§ **Task**
Which points does the Kinect for Windows announcement below list under the heading "Improved developer tools"? Give every bulleted point in full, in the order it appears.

Kinect for Windows releases SDK update and launches in China

I’m very pleased to announce that the latest Kinect for Windows runtime and software development kit (SDK) have been released today. I am also thrilled to announce that the Kinect for Windows sensor is now available in China.

Developers and business leaders around the world are just beginning to realize what’s possible when the natural user interface capabilities of Kinect are made available for commercial use in Windows environments. I look forward to seeing the innovative things Chinese companies do with this voice and gesture technology, as well as the business and societal problems they are able to solve with it.

Kinect for Windows availability: current and coming soon


The updated SDK gives developers more powerful sensor data tools and better ease of use, while offering businesses the ability to deploy in more places. The updated SDK includes:

Extended sensor data access

  • Data from the sensor's 3-axis accelerometer is now exposed in the API. This enables detection of the sensor's orientation.
  • Extended-range depth data now provides details beyond 4 meters. Extended-range depth data is data beyond the tested and certified ranges and is therefore lower accuracy. For those developers who want access to this data, it’s now available.
  • Color camera settings, such as brightness and exposure, can now be set explicitly by the application, allowing developers to tune a Kinect for Windows sensor’s environment.
  • The infrared stream is now exposed in the API. This means developers can use the infrared stream in many scenarios, such as calibrating other color cameras to the depth sensor or capturing grayscale images in low-light situations.
  • The updated SDK used with the Kinect for Windows sensors allows for faster toggling of IR to support multiple overlapping sensors.

Access to all this data means new experiences are possible: Whole new scenarios open up, such as monitoring manufacturing processes with extended-range depth data. Building solutions that work in low-light settings becomes a reality with IR stream exposure, such as in theaters and light-controlled museums. And developers can tailor applications to work in different environments with the numerous color camera settings, which enhance an application’s ability to work perfectly for end users.

One of the new samples released demonstrates a best-in-class UI based on the Kinect for Windows

One of the new samples released demonstrates a best-in-class UI based on the Kinect for Windows
Human Interface Guidelines called the Basic Interactions – WPF sample.

Improved developer tools

  • Kinect Studio has been updated to support all new sensor data features.
  • The SDK ships with a German speech recognition language pack that has been optimized for the sensor's microphone array.
  • Skeletal tracking is now supported on multiple sensors within a single application.
  • New samples show how to use all the new SDK features. Additionally, a fantastic new sample has been released that demonstrates a best-in-class UI based on the Kinect for Windows Human Interface Guidelines called the Basic Interactions – WPF sample.

We are committed to continuing to make it easier and easier for developers to create amazing applications. That’s why we continue to invest in tools and resources like these. We want to do the heavy lifting behind the scenes so the technologists using our platform can focus on making their specific solutions great. For instance, people have been using our Human Interface Guidelines (HIG) to design more natural, intuitive interactions since we released last May. Now, the Basic Interactions sample brings to life the best practices that we described in the HIG and can be easily repurposed.

Greater support for operating systems

  • Windows 8 compatibility. By using the updated Kinect for Windows SDK, you can develop a Kinect for Windows solution for Windows 8 desktop applications.

§ **Supplied records**
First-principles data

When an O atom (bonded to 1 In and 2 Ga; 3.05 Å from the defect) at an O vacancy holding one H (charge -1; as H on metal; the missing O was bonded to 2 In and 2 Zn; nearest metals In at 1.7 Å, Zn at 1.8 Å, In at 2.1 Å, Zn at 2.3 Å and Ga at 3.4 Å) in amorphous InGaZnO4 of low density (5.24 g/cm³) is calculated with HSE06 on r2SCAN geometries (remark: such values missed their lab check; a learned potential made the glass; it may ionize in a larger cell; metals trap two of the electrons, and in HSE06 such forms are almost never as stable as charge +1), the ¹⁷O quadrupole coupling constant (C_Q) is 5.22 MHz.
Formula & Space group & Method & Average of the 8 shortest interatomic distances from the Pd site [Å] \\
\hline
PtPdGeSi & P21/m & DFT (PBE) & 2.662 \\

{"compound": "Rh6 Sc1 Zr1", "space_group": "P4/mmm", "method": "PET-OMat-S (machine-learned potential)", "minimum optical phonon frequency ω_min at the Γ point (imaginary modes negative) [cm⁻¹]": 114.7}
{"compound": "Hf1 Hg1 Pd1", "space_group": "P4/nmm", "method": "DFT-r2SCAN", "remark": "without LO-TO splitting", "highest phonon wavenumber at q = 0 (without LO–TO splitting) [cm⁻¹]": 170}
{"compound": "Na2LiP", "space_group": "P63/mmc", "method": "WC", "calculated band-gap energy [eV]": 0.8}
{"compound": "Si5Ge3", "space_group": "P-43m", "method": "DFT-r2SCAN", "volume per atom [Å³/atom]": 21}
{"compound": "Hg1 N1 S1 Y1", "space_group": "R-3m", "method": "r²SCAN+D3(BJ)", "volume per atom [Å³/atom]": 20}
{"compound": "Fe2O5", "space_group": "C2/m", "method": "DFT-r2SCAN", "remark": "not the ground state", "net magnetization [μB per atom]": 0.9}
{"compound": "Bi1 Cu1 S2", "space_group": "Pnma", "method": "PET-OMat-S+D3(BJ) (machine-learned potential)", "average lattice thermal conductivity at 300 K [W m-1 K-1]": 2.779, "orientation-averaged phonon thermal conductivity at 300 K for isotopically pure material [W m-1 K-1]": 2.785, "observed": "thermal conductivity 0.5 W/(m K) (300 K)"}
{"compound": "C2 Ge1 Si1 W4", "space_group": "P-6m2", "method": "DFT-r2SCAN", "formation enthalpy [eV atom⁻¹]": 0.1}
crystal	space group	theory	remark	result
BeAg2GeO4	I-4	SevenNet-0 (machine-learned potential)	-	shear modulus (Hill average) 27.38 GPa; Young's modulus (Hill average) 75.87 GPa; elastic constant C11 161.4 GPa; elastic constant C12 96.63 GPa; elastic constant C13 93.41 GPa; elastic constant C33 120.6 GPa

§ **Response below**
- Kinect Studio has been updated to support all new sensor data features.
- The SDK ships with a German speech recognition language pack that has been optimized for the sensor's microphone array.
- Skeletal tracking is now supported on multiple sensors within a single application.
- New samples show how to use all the new SDK features. Additionally, a fantastic new sample has been released that demonstrates a best-in-class UI based on the Kinect for Windows Human Interface Guidelines called the Basic Interactions – WPF sample.